*WORK ITEM*
For every line in the records below that holds "film", make a copy.

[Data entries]

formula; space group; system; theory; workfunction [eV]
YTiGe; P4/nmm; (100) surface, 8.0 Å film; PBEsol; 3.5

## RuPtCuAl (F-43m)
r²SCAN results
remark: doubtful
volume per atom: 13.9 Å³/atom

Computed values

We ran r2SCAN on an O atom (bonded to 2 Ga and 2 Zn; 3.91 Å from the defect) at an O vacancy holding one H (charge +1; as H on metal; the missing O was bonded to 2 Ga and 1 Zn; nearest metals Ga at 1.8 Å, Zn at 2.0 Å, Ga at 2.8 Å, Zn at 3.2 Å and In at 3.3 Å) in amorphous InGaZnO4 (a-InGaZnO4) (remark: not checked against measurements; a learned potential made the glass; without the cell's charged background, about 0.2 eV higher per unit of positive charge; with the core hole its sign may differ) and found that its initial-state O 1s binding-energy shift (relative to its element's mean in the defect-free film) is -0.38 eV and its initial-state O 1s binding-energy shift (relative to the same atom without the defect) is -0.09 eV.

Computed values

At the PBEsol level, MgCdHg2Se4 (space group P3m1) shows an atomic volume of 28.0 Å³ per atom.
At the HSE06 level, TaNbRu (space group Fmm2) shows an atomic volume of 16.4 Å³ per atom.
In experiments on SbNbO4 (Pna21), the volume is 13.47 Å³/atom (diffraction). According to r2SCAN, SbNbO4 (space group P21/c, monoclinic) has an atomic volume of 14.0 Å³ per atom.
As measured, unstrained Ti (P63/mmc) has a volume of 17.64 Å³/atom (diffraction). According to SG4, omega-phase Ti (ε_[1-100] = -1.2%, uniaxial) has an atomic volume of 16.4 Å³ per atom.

---

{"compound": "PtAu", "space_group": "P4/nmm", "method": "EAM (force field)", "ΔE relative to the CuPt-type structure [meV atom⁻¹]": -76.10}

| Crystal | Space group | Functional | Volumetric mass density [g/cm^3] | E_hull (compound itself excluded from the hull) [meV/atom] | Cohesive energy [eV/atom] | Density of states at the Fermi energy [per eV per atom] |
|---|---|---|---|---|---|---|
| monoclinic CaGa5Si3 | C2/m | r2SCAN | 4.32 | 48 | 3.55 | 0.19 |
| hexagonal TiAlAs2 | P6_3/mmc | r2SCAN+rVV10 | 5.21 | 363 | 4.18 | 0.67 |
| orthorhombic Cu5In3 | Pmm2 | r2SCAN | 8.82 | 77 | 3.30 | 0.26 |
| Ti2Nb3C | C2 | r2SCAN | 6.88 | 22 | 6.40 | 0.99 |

...

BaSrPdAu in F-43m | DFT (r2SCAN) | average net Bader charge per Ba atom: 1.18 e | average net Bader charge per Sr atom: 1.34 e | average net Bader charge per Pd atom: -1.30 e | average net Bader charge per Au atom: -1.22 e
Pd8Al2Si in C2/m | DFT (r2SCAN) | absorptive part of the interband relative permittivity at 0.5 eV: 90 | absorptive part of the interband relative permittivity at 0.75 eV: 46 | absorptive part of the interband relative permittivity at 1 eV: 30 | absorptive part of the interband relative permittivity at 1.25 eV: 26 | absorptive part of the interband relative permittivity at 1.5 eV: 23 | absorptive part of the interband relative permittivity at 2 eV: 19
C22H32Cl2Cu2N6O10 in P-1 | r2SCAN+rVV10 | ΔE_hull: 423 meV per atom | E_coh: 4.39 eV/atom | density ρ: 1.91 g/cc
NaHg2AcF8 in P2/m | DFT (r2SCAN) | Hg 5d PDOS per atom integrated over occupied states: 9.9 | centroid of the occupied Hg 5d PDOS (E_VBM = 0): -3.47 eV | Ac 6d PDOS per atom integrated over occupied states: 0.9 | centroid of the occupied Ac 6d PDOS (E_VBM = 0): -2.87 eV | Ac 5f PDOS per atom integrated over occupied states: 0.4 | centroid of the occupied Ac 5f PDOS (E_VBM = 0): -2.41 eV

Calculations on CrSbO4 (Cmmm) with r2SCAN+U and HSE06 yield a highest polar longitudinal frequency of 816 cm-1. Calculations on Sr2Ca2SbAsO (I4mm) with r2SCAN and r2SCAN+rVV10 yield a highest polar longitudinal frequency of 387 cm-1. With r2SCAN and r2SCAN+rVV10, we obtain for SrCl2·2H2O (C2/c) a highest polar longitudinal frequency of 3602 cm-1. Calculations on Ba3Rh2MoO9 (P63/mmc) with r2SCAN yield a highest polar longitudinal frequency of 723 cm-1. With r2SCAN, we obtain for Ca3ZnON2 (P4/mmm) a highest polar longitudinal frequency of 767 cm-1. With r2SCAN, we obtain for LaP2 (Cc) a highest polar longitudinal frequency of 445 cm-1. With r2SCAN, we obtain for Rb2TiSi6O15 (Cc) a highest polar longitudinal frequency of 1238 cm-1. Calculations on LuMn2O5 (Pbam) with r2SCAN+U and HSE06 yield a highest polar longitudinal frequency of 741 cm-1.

*RESULT OF THIS TASK*
YTiGe; P4/nmm; (100) surface, 8.0 Å film; PBEsol; 3.5
We ran r2SCAN on an O atom (bonded to 2 Ga and 2 Zn; 3.91 Å from the defect) at an O vacancy holding one H (charge +1; as H on metal; the missing O was bonded to 2 Ga and 1 Zn; nearest metals Ga at 1.8 Å, Zn at 2.0 Å, Ga at 2.8 Å, Zn at 3.2 Å and In at 3.3 Å) in amorphous InGaZnO4 (a-InGaZnO4) (remark: not checked against measurements; a learned potential made the glass; without the cell's charged background, about 0.2 eV higher per unit of positive charge; with the core hole its sign may differ) and found that its initial-state O 1s binding-energy shift (relative to its element's mean in the defect-free film) is -0.38 eV and its initial-state O 1s binding-energy shift (relative to the same atom without the defect) is -0.09 eV.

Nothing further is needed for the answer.